Wintergreen's alternative route is 10.5 miles shorter than Dominion's proposal.
Wintergreen's alternative route is 10.5 miles shorter than Dominion's proposal.
Wintergreen’s alternative route is 10.5 miles shorter than Dominion’s proposal.

Less destructive pipeline routes, including ones that use existing rights-of-ways, would prevent the loss of jobs in Virginia’s busiest tourism area.

Friends of Wintergreen, Inc. submitted four alternative routes for the Atlantic Coast Pipeline (ACP) to the Federal Energy Regulatory Commission (FERC). Compared to the route proposed by Dominion, these alternatives are less damaging to Virginia’s environment, economy, communities and public safety.

Dominion has proposed that its 42-inch, compressed natural gas pipeline would cut through the heart of the Blue Ridge mountain communities of Wintergreen and Nelson 151, one of the most popular tourism destinations on the East Coast.

If approved by FERC, Dominion’s pipeline in the Wintergreen area would cause the loss of $75 million in new investment, over 250 new tourism jobs, and a 20% decline in tourism business and property values to Nelson County’s largest employer and taxpayer. Furthermore, Dominion wants to place the ACP immediately in front of the Wintergreen community’s only entrance and exit, a location through which 10,000 or more residents and tourists pass on a busy day. With a 1,100-foot blast radius and a 3,500-foot evacuation zone, an explosion of a 42-inch compressed natural gas pipeline at this location would be catastrophic.

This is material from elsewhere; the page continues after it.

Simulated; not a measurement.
{"material": "amorphous Ta₄₇Bi₁₉Hf₁₈Ti₁₆ oxide", "nominal_atomic_percent": {"Bi": 6.05, "Hf": 5.73, "O": 68.15, "Ta": 14.97, "Ti": 5.1}, "how_its_cells_were_made": "The learned potential PET-MAD-S 1.6 cooled 6 melts of about 100 atoms (starting temperature 4200 to 4400 K) at 92 to 96 K/ps, with its pressure corrected to DFT's, to 45% of their starting temperature, and then to 300 K in a few ps. VASP, in r²SCAN+rVV10 without spin, then relaxed each glass's atoms and volume at 0 K. Springs kept the hot anions from pairing. So fast a quench leaves more disorder than a real glass has, and the composition may really crystallise or unmix.", "cell": "Number 5 of 6. One cell's values scatter about the glass's.", "atoms_in_the_cell": {"Bi": 6, "Hf": 6, "O": 66, "Ta": 14, "Ti": 5}, "structure": {"method": "A learned potential's quench, last relaxed in r²SCAN+rVV10 by our DFT code.", "cubic_cell_side_angstrom": 10.867, "positions_angstrom": {"Bi": [[7.01, 9.31, 3.01], [5.37, 6.18, 1.17], [5.17, 4.33, 4.77], [1.2, 9.09, 7.02], [10.22, 3.01, 8.19], [2.4, 2.08, 5.96]], "Hf": [[7.19, 1.1, 0.3], [4.2, 10.44, 0.65], [5.22, 1.45, 3.19], [0.25, 0.67, 1.24], [8.87, 9.47, 6.02], [6.85, 1.28, 7.79]], "O": [[2.71, 0.04, 6.87], [0.39, 4.87, 6.14], [9.0, 5.39, 5.23], [10.82, 3.64, 10.09], [10.51, 1.01, 8.71], [8.74, 8.81, 10.46], [5.04, 7.92, 2.64], [7.74, 0.11, 9.28], [0.19, 10.1, 2.96], [8.79, 5.18, 8.01], [2.0, 10.27, 1.33], [6.37, 4.8, 2.7], [3.35, 9.37, 4.72], [7.18, 1.33, 2.38], [4.19, 1.45, 5.11], [3.4, 5.7, 2.96], [6.24, 3.15, 6.93], [3.42, 8.52, 0.43], [5.84, 10.63, 4.37], [10.27, 8.03, 5.14], [1.32, 5.04, 1.19], [7.35, 8.38, 4.92], [7.53, 3.13, 0.67], [0.11, 6.06, 3.46], [1.57, 0.82, 4.2], [1.92, 8.24, 3.11], [3.98, 3.14, 3.17], [3.5, 2.26, 8.44], [8.77, 10.5, 4.19], [2.34, 6.81, 5.33], [0.22, 7.83, 1.19], [3.24, 0.88, 10.32], [9.24, 4.09, 2.91], [3.53, 3.94, 0.44], [0.41, 6.9, 7.49], [1.34, 3.75, 3.74], [5.14, 6.92, 9.88], [3.9, 10.83, 2.65], [0.22, 10.02, 10.58], [2.19, 9.48, 8.99], [10.71, 10.59, 5.89], [1.63, 2.19, 1.45], [8.12, 2.8, 8.6], [7.44, 6.55, 0.75], [10.13, 2.51, 5.11], [5.87, 1.57, 9.63], [4.99, 1.74, 1.04], [10.0, 9.31, 7.93], [4.61, 9.71, 9.4], [6.56, 2.76, 4.16], [5.59, 4.14, 9.52], [1.94, 7.08, 10.09], [5.28, 8.87, 6.66], [3.2, 4.3, 6.19], [9.04, 7.93, 2.5], [1.79, 4.85, 8.64], [6.17, 10.26, 0.87], [8.25, 7.65, 7.01], [3.22, 7.05, 7.75], [5.1, 0.41, 7.37], [10.09, 1.62, 2.61], [7.93, 0.18, 6.66], [9.25, 0.67, 0.33], [5.07, 6.76, 5.0], [10.07, 6.22, 10.28], [6.29, 5.85, 7.16]], "Ta": [[4.34, 2.66, 10.13], [9.55, 10.43, 9.42], [9.59, 6.33, 6.75], [0.86, 5.31, 10.28], [3.73, 7.93, 9.37], [6.87, 4.38, 8.17], [10.32, 0.73, 4.27], [10.81, 7.85, 3.3], [3.55, 7.29, 3.88], [2.42, 3.72, 2.12], [7.58, 3.34, 2.5], [10.47, 4.31, 4.37], [9.09, 7.36, 0.59], [2.11, 5.68, 6.89]], "Ti": [[2.27, 10.2, 3.31], [3.56, 0.21, 8.56], [4.62, 10.41, 5.73], [6.3, 7.5, 6.18], [1.49, 8.73, 0.18]]}}, "density": {"method": "The volume that VASP's r²SCAN+rVV10 gave after the learned potential's quench.", "known_error": "It was 4% from the measured density (root mean square) in 45 oxide glasses and dense films.", "g_per_cm3": 7.96}, "thermal_conductivity": {"method": "Calculated by the harmonic theory of Allen and Feldman, in r²SCAN+rVV10 without spin, by our plane-wave PAW DFT code. That relaxed the cell's atoms again at its volume, to 0.003 eV/Å, and found its force constants by perturbation theory, at 500 eV and Γ. They were interpolated to 4×4×4 wavevectors, with the long-ranged forces of the Born charges. A mode's diffusivity sums its couplings to the others by the heat flux, and we gave that sum's delta function a Gaussian's standard deviation of 1.1 meV, which is four spacings of the lower half of the modes. The modes have Bose–Einstein statistics, and the structure is frozen at every temperature. Anharmonicity, the long free paths of sound waves, any electrons' heat and a film's interfaces are left out.", "known_error": "It usually reads low, and it failed its check on films. For about 55 bulk oxide glasses at room temperature, it gave a median 0.8 of the measured value, and 0.65 to 1.1 for eight in ten. About a quarter of those were measured as diffusivities, which we multiplied by our own heat capacities. For 19 oxide and nitride films the median was 0.8 too, but that range was 0.5 to 1.6, and it predicted the changes between one laboratory's films no better than assuming none. In–Zn and In–Ga–Zn oxides read 0.45 to 0.75, and no oxide of Hf or Zr could be checked. Other temperatures are nearly unchecked, and the cold values can be much lower still, as Si₃N₄'s was at 100 K.", "at_300_k_w_per_m_k": 0.685, "along_x_y_and_z_at_300_k_w_per_m_k": [0.646, 0.715, 0.693], "by_temperature_w_per_m_k": {"100 K": 0.324, "150 K": 0.453, "200 K": 0.554, "250 K": 0.629, "300 K": 0.685, "400 K": 0.756, "500 K": 0.796, "600 K": 0.821}}, "dielectric_response": {"method": "Perturbation theory in r²SCAN+rVV10 by our DFT code, on a shifted 2×2×2 mesh, with the ions' part from the harmonic modes at Γ. One soft mode can dominate that part in a cell.", "known_error": "These weren't themselves checked against measurements. In 356 oxide cells both constants were a median 2% above those of a method in VASP, whose static constant erred by about 25% against measured oxides. That one was 1.6 to 1.8 times too high for five of nine films with much La or Zr, and only 0.4 to 0.6 of the four highest measured constants, those of Nb₂O₅, SrTa₂O₆, LaLuO₃ and a bismuth borate.", "electronic_dielectric_constant": 4.86, "static_dielectric_constant": 30.1, "mean_born_charges_e": {"Bi": 4.61, "Hf": 5.09, "O": -2.58, "Ta": 6.25, "Ti": 4.91}}, "run_times": ["r²SCAN+rVV10 relaxation, perturbation theory with a field and Allen–Feldman sums in our DFT code (97 atoms): 593 s on 16 vCPUs (AMD EPYC)."]}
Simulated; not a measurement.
{"material": "amorphous SiO₂/largely crystalline HfO₂ with an oxide layer of 50% Dy and 50% Pr", "family": "dipole layers between amorphous silica and largely crystalline hafnia", "design": {"dopant": "Pr", "codopant": "Dy", "share": 50}, "added_cations_1e14_per_cm2": {"Dy": 3.63, "Pr": 3.63}, "method": "Learned potentials made this structure. NEP89 quenched the two films, and PET-MAD relaxed them, and then, with every mass set to 25 u, melted the middle of the stack at 5000 K, held it at 3200 K for 4.5 ps, cooled it to 1400 K in 9 ps and then to 100 K, and relaxed it. r²SCAN in our DFT code at 500 eV (PAW, Γ point, dipole correction) then relaxed it for up to 12 steps, towards 0.12 eV/Å. Atoms tagged 0 stayed where the potentials put them, and those tagged 2 moved as one body. The undoped stacks' and crystalline oxides' values were calculated beforehand in our DFT code, with the same PAW files. A threshold shift is the vacuum step of a blank, which is the same stack with a layer of HfO₂, less this stack's. The learned potential is poor for open 4f shells, so it melted Y in place of Dy, and only the DFT relaxation tells the two apart. There Dy is trivalent, with its 4f electrons held in the core, so their levels are left out of the gap. The learned potential is poor for open 4f shells, so it melted La in place of Pr, and only the DFT relaxation tells the two apart. There Pr is trivalent, with its 4f electrons held in the core, so their levels are left out of the gap.", "check_against_measurements": "This method missed its check: for six elements, differences between mean shifts were 0.32 V off, where 0.25 was allowed and predicting no change gives 0.44. That supports a large change's direction, and not its size. The other quantities are unchecked. Measured with Dy alone, in other stacks: about −0.25 V from a 1 nm cap, of which an unknown share reached the interface (Van Elshocht et al., Journal of Vacuum Science and Technology B 27, 209, 2009). No measured shift was compared for Pr.", "limits": "There is no silicon channel, gate metal or fixed charge, and the layer was put at the interface by hand. The potentials have no explicit long-range electrostatics. PET-MAD's energies favour large dipoles more than r²SCAN's do, so it probably exaggerates differences between layers. The slab's free faces can set its gap. The melt's height is fixed by an assumed volume for each oxide, which the added thickness mostly repeats.", "note": "This is one small glass. Its step scatters from glass to glass by 0.6 to 1.2 V, depending on the layer, so only the mean of many is a prediction. A state's shares are as our DFT code divides it among the atoms, and another division would give other shares.", "caution": "Some of these results are doubtful; see the notes after them.", "zero_of_the_shifts": "The blank only adds HfO₂ to HfO₂, which should shift nothing, yet its vacuum step lies 0.26 ± 0.05 V from that of the stack with no layer, for an unknown cause. So the zero of these shifts is unsure by about that much, and those from the blank were mostly more negative than the measured ones.", "threshold_shift_of_all_cells_V": {"mean": -0.549, "standard_error": 0.068, "cells": 128, "mean_from_the_stack_with_no_layer": -0.284}, "r2SCAN": {"vacuum_step_hafnia_less_silica_eV": -1.807, "slab_gap_eV": 3.832, "highest_filled_state_shares": {"Si": 0.03, "O": 0.94, "Hf": 0.0, "Dy": 0.03, "Pr": 0.0}, "lowest_empty_state_shares": {"Si": 0.0, "O": 0.39, "Hf": 0.6, "Dy": 0.0, "Pr": 0.0}, "threshold_shift_V": 0.012, "largest_force_left_eV_per_angstrom": 1.389, "dopants": {"Dy": {"effective_coordination_number": 5.23, "oxygen_bond_angstrom": 2.235, "share_of_its_oxygens_on_Si": 0.42, "share_of_its_oxygens_on_Hf": 0.63}, "Pr": {"effective_coordination_number": 5.2, "oxygen_bond_angstrom": 2.412, "share_of_its_oxygens_on_Si": 0.78, "share_of_its_oxygens_on_Hf": 0.22}}, "Si_O_Si_bridges": 41, "oxygens_on_one_Si": 15, "O_O_bonds": 0}, "structure_from_the_learned_potentials": {"cell_angstrom": [10.5, 10.5, 29.0], "elements": "Si O O Si O O Si O O O O O O O O O O O Si Si O Si O O O O Si Si O O Si O O Si Si O Si O Si Si O O O O Si Si O O O O O O O Si Si O O O Si Si Si O O Si O O O Si O O O Si O O O O Hf O O O O Hf O O O O Hf O O O O O O Hf O Hf O O Hf O O O O Hf Hf Hf Hf Hf O Hf Hf Hf Hf O Hf Hf Hf O Hf O O O O Hf O Hf O O O O O O O O O O Hf O O Hf O Hf O O Dy O Dy O Pr O Pr O O O O O O Dy Pr O O Dy O Pr", "tags": "00100110100011011001000010011011101100100111100001101101110010010111010111121121111211222212122221221222112121112122112211122111221212221122211211111111111111111111", "positions_angstrom": [[9.808, 4.388, 5.967], [6.827, 3.411, 7.761], [9.436, 6.149, 13.34], [0.954, 9.727, 6.414], [6.502, 7.398, 5.418], [3.228, 4.936, 10.749], [2.961, 4.516, 9.167], [2.878, 5.903, 8.323], [7.811, 7.436, 9.79], [0.759, 0.532, 5.429], [5.803, 4.938, 5.97], [9.678, 7.114, 7.422], [5.094, 6.74, 9.679], [3.548, 1.914, 11.616], [9.866, 4.404, 7.582], [3.312, 8.441, 9.273], [0.143, 3.824, 13.87], [4.779, 7.23, 7.255], [6.358, 0.833, 6.402], [9.947, 1.597, 10.585], [8.28, 4.0, 5.573], [10.03, 7.358, 5.859], [0.396, 3.266, 5.474], [7.738, 0.859, 7.301], [6.598, 4.786, 9.954], [0.888, 8.255, 5.733], [6.811, 3.658, 6.164], [6.552, 6.385, 10.312], [2.855, 9.953, 11.304], [4.859, 0.7, 7.118], [10.424, 4.331, 9.131], [3.488, 7.526, 11.755], [5.219, 3.163, 13.042], [3.263, 0.778, 7.553], [5.876, 3.586, 9.114], [3.638, 5.409, 13.275], [3.914, 7.117, 8.598], [10.159, 9.804, 7.436], [5.239, 2.066, 11.806], [6.037, 6.415, 6.614], [4.265, 3.652, 8.58], [1.342, 6.034, 12.168], [5.822, 2.43, 10.294], [1.534, 3.801, 9.036], [2.954, 6.034, 11.937], [0.844, 1.93, 6.279], [7.196, 6.24, 7.772], [6.655, 10.052, 5.421], [10.175, 5.834, 5.292], [1.053, 1.31, 10.802], [10.149, 5.669, 9.888], [2.39, 1.992, 6.842], [6.567, 6.533, 11.919], [2.619, 0.916, 10.674], [7.415, 8.677, 5.816], [9.163, 1.306, 11.96], [9.731, 3.034, 9.925], [3.16, 0.957, 9.154], [9.21, 0.554, 7.948], [8.287, 7.394, 8.19], [0.261, 7.009, 12.884], [6.299, 2.237, 5.558], [8.869, 8.301, 5.171], [3.883, 8.786, 10.798], [10.222, 1.77, 7.479], [10.169, 2.528, 16.445], [6.102, 0.85, 12.384], [7.957, 10.1, 15.51], [7.6, 8.695, 7.458], [9.161, 0.481, 9.581], [2.43, 9.941, 7.082], [9.454, 4.845, 14.296], [1.808, 2.487, 18.242], [9.322, 9.52, 16.289], [6.179, 5.74, 20.074], [6.19, 9.027, 23.818], [6.159, 4.275, 18.247], [2.537, 7.852, 19.8], [2.692, 9.03, 23.82], [7.993, 0.223, 18.246], [7.708, 8.172, 18.522], [9.577, 9.347, 18.43], [0.975, 7.364, 14.36], [4.437, 6.624, 21.815], [9.76, 7.937, 19.902], [6.572, 9.514, 16.15], [4.435, 2.626, 23.391], [9.689, 6.588, 23.776], [0.939, 9.349, 22.006], [2.689, 3.775, 23.829], [7.969, 5.348, 18.145], [6.186, 1.334, 23.762], [2.45, 4.836, 16.109], [2.689, 10.464, 22.286], [0.931, 1.378, 21.806], [6.191, 10.465, 22.289], [4.435, 1.374, 21.806], [1.972, 9.895, 16.099], [9.69, 10.468, 22.292], [9.69, 9.032, 23.824], [9.698, 5.432, 20.231], [4.44, 9.347, 22.0], [7.939, 1.378, 21.81], [4.441, 7.88, 23.396], [0.83, 1.458, 19.698], [7.948, 1.678, 19.621], [0.936, 2.626, 23.396], [2.766, 4.272, 17.968], [6.184, 3.775, 23.819], [0.86, 6.657, 19.66], [8.111, 6.596, 19.721], [9.48, 3.89, 17.685], [7.942, 7.881, 23.397], [4.763, 8.275, 18.567], [6.187, 5.215, 22.295], [2.688, 5.216, 22.302], [4.242, 6.713, 19.717], [4.396, 2.979, 18.242], [0.94, 7.882, 23.401], [9.687, 1.336, 23.767], [8.443, 9.813, 13.968], [2.745, 0.479, 20.046], [4.645, 0.383, 17.907], [9.689, 5.218, 22.303], [7.942, 6.626, 21.814], [1.364, 1.306, 16.327], [9.669, 0.207, 20.163], [6.159, 0.169, 20.075], [7.94, 4.1, 22.009], [7.943, 9.349, 22.004], [2.657, 5.281, 20.048], [2.689, 6.587, 23.772], [7.69, 2.86, 17.898], [2.685, 1.333, 23.757], [0.938, 4.102, 22.014], [6.192, 6.585, 23.767], [6.26, 9.538, 18.144], [9.75, 2.737, 19.44], [4.434, 4.098, 22.004], [7.937, 2.629, 23.396], [9.686, 3.777, 23.828], [4.614, 1.498, 19.646], [0.718, 0.155, 18.174], [0.935, 6.629, 21.818], [0.962, 6.396, 16.256], [5.423, 9.188, 10.885], [2.692, 9.387, 18.189], [0.766, 7.895, 17.872], [5.414, 1.934, 15.909], [3.034, 2.148, 15.577], [6.034, 5.181, 13.666], [5.867, 4.08, 16.219], [0.641, 1.094, 14.423], [6.229, 2.806, 19.914], [10.358, 8.462, 12.374], [4.414, 5.538, 18.121], [0.775, 5.149, 18.172], [0.262, 9.461, 14.344], [7.499, 9.721, 11.628], [7.665, 1.209, 15.461], [9.637, 5.25, 15.884], [9.165, 2.012, 14.04], [8.084, 4.012, 14.093], [2.441, 3.46, 13.795]]}, "structure_after_r2SCAN": {"cell_angstrom": [10.5, 10.5, 29.0], "elements": "Si O O Si O O Si O O O O O O O O O O O Si Si O Si O O O O Si Si O O Si O O Si Si O Si O Si Si O O O O Si Si O O O O O O O Si Si O O O Si Si Si O O Si O O O Si O O O Si O O O O Hf O O O O Hf O O O O Hf O O O O O O Hf O Hf O O Hf O O O O Hf Hf Hf Hf Hf O Hf Hf Hf Hf O Hf Hf Hf O Hf O O O O Hf O Hf O O O O O O O O O O Hf O O Hf O Hf O O Dy O Dy O Pr O Pr O O O O O O Dy Pr O O Dy O Pr", "tags": "00100110100011011001000010011011101100100111100001101101110010010111010111121121111211222212122221221222112121112122112211122111221212221122211211111111111111111111", "positions_angstrom": [[9.808, 4.388, 5.967], [6.827, 3.411, 7.761], [9.264, 5.797, 12.492], [0.954, 9.727, 6.414], [6.502, 7.398, 5.418], [3.568, 4.87, 10.681], [3.015, 4.528, 9.179], [2.878, 5.903, 8.323], [7.786, 7.429, 9.786], [0.759, 0.532, 5.429], [5.803, 4.938, 5.97], [9.678, 7.114, 7.422], [5.101, 6.811, 9.666], [3.468, 1.857, 11.476], [9.866, 4.404, 7.582], [3.193, 8.419, 9.184], [0.074, 3.573, 13.157], [4.779, 7.23, 7.255], [6.358, 0.833, 6.402], [9.831, 1.64, 10.558], [8.28, 4.0, 5.573], [10.03, 7.358, 5.859], [0.396, 3.266, 5.474], [7.738, 0.859, 7.301], [6.576, 4.785, 9.922], [0.888, 8.255, 5.733], [6.811, 3.658, 6.164], [6.507, 6.367, 10.342], [2.574, 9.9, 11.247], [4.859, 0.7, 7.118], [10.446, 4.337, 9.139], [3.38, 7.543, 11.644], [5.088, 3.185, 12.812], [3.263, 0.778, 7.553], [5.867, 3.581, 9.094], [3.651, 5.493, 13.187], [3.914, 7.117, 8.598], [10.159, 9.804, 7.436], [5.152, 2.031, 11.665], [6.037, 6.415, 6.614], [4.265, 3.652, 8.58], [1.489, 5.634, 11.631], [5.838, 2.352, 10.205], [1.544, 3.86, 9.109], [3.042, 5.993, 11.794], [0.844, 1.93, 6.279], [7.196, 6.24, 7.772], [6.655, 10.052, 5.421], [10.175, 5.834, 5.292], [0.941, 1.349, 10.708], [10.209, 5.727, 9.925], [2.39, 1.992, 6.842], [6.451, 6.515, 11.919], [2.479, 0.879, 10.606], [7.415, 8.677, 5.816], [8.974, 1.215, 11.829], [9.673, 3.111, 9.927], [3.121, 0.918, 9.139], [9.21, 0.554, 7.948], [8.287, 7.394, 8.19], [0.048, 6.484, 11.654], [6.299, 2.237, 5.558], [8.869, 8.301, 5.171], [3.703, 8.817, 10.702], [10.222, 1.77, 7.479], [10.343, 2.309, 15.837], [5.887, 0.821, 12.424], [8.039, 9.441, 14.73], [7.6, 8.695, 7.458], [9.093, 0.5, 9.546], [2.43, 9.941, 7.082], [9.435, 4.657, 13.588], [1.926, 2.115, 17.488], [9.435, 8.949, 15.472], [6.273, 5.275, 19.253], [6.301, 8.579, 22.959], [6.259, 3.774, 17.505], [2.674, 7.438, 18.997], [2.803, 8.582, 22.961], [8.116, -0.192, 17.362], [7.8, 7.799, 17.77], [9.694, 8.909, 17.582], [0.711, 7.027, 13.423], [4.548, 6.176, 20.956], [9.857, 7.499, 19.085], [6.691, 8.745, 15.329], [4.546, 2.178, 22.533], [9.799, 6.14, 22.918], [1.05, 8.901, 21.148], [2.799, 3.327, 22.97], [8.011, 5.001, 17.279], [6.297, 0.885, 22.904], [2.458, 4.525, 15.35], [2.8, 10.016, 21.427], [1.042, 0.93, 20.948], [6.302, 10.016, 21.431], [4.545, 0.926, 20.947], [2.306, 9.529, 15.333], [9.801, 10.02, 21.434], [9.801, 8.584, 22.965], [9.774, 4.967, 19.312], [4.55, 8.899, 21.142], [8.05, 0.929, 20.951], [4.551, 7.432, 22.537], [0.954, 1.036, 18.845], [8.103, 1.225, 18.764], [1.047, 2.178, 22.538], [2.841, 3.916, 17.188], [6.294, 3.327, 22.96], [0.986, 6.308, 18.821], [8.188, 6.193, 18.872], [9.645, 3.665, 17.103], [8.052, 7.432, 22.538], [4.877, 7.907, 17.776], [6.298, 4.767, 21.437], [2.798, 4.768, 21.443], [4.371, 6.301, 18.853], [4.424, 2.692, 17.703], [1.05, 7.434, 22.543], [9.798, 0.888, 22.908], [8.434, 9.135, 13.177], [2.869, 0.018, 19.198], [4.835, 0.058, 17.007], [9.8, 4.77, 21.444], [8.053, 6.178, 20.956], [1.506, 0.841, 15.522], [9.78, -0.241, 19.316], [6.284, -0.292, 19.244], [8.05, 3.652, 21.15], [8.054, 8.901, 21.145], [2.778, 4.877, 19.215], [2.8, 6.139, 22.914], [7.894, 2.519, 17.156], [2.796, 0.885, 22.898], [1.049, 3.654, 21.156], [6.303, 6.137, 22.908], [6.367, 9.142, 17.293], [9.889, 2.32, 18.72], [4.545, 3.65, 21.145], [8.048, 2.181, 22.538], [9.797, 3.329, 22.97], [4.731, 1.061, 18.799], [0.801, -0.233, 17.312], [1.046, 6.181, 20.96], [1.087, 6.248, 15.339], [5.183, 9.37, 10.7], [2.83, 8.99, 17.382], [0.908, 7.586, 17.098], [5.414, 1.455, 14.792], [3.073, 1.837, 14.798], [6.003, 5.092, 13.724], [5.894, 3.541, 15.558], [0.521, 0.68, 13.816], [6.381, 2.314, 19.102], [10.4, 8.07, 11.268], [4.516, 5.193, 17.229], [0.919, 4.861, 17.362], [0.249, 9.064, 13.131], [7.355, 9.768, 11.217], [7.686, 0.536, 14.76], [9.779, 5.102, 15.143], [9.167, 1.867, 13.925], [8.032, 3.833, 13.701], [2.404, 3.436, 13.255]]}, "notes_on_the_results": {"known_limit": "Where our DFT code holds a lanthanide's 4f shell in the core, it uses pslibrary's PAW files with an added f projector. That projector was set by agreement with VASP, so a repeat in VASP isn't wholly independent. "}, "run_times": ["melt and quench of 2 cells with the learned potential PET-MAD, 64 runs (164 atoms): 3,172 to 6,674 s each on 4 vCPUs (AMD EPYC, Intel Xeon).", "r²SCAN relaxation in our DFT code, 128 runs (164 atoms): 151 to 1,107 s each on 16 vCPUs (AMD EPYC, Intel Xeon).", "HSE06 single point in our DFT code, 4 runs (164 atoms): 592 to 872 s each on 16 vCPUs (AMD EPYC, Intel Xeon)."]}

“We fully support the need for clean energy,” said Jonathan Ansell, Chairman of Friends of Wintergreen, “but there are much more responsible ways to achieve this. Dominion’s proposed actions here are reckless and harmful not only to our local communities and businesses, but to Virginians and the Commonwealth as a whole. We have proposed better alternatives, including ones that use existing rights-of-ways or colocation that are less damaging and preferred by FERC. Colocation is a principle Dominion has chosen to ignore. Our research has shown that less than 10% of the ACP would use existing rights-of-way, the second worst level of all large pipelines in America.”

Friends of Wintergreen has retained top national environmental, legal and pipeline engineering firms to evaluate the legality, constructability, environmental impact, and other factors required to evaluate the relative merits of pipeline routes, including Dominion’s proposal near Wintergreen.

Ansell added, “Our experts determined that Dominion did not do a thorough or honest evaluation of alternative routes. Many of the so-called ‘alternatives’ Dominion offered are false choices, ones that would never be considered because of their obvious infeasibility. This pseudo-analysis leaves Virginians with the impression that Dominion’s proposed route is the best and only solution. That’s just wrong. Unfortunately, unless you are a pipeline company or a federal agency like the US Forest Service, most Virginians don’t have access to the talent, tools and resources needed to perform the scientific analysis needed by FERC to validate these situations. This makes it impossible for ordinary Virginians or local groups to technically critique Dominion’s proposals, opinions or judgment. Fortunately, we were able to do that.”

Of the four different route segments proposed by Friends of Wintergreen, all are constructible and less damaging than the Dominion’s proposed route.

– One uses existing rights-of-way or adjacencies for its entire 75-mile length, a substantial portion of which includes electrical transmission line rights-of-way currently owned by a Dominion subsidiary.

– A second uses colocation for one-third of its length and would actually shorten the length of the pipeline by more than 10 miles.

– The other two route alternatives also provide measurable benefits.

– None of those proposed would require congressional approval, an action that Dominion claims it is unwilling to pursue.

“The routes we have evaluated for Friends of Wintergreen are constructible. The issues and concerns we have heard raised by the ACP can be addressed,” said Bryan Melan, principal of Tide Water Integrity (Houston) and pipeline engineer of 39 years.

Friends of Wintergreen has asked FERC to require that Dominion evaluate and select one of these specific alternatives, or propose others, that provide meaningful options and avoid the adverse impacts. The group has also requested that Dominion be more forthright, transparent, responsive and accurate with information provided to landowners and Virginia communities.

Friends of Wintergreen was joined in this filing by the Wintergreen Property Owners Association and Pacific Wintergreen, the manager of Virginia’s top resort.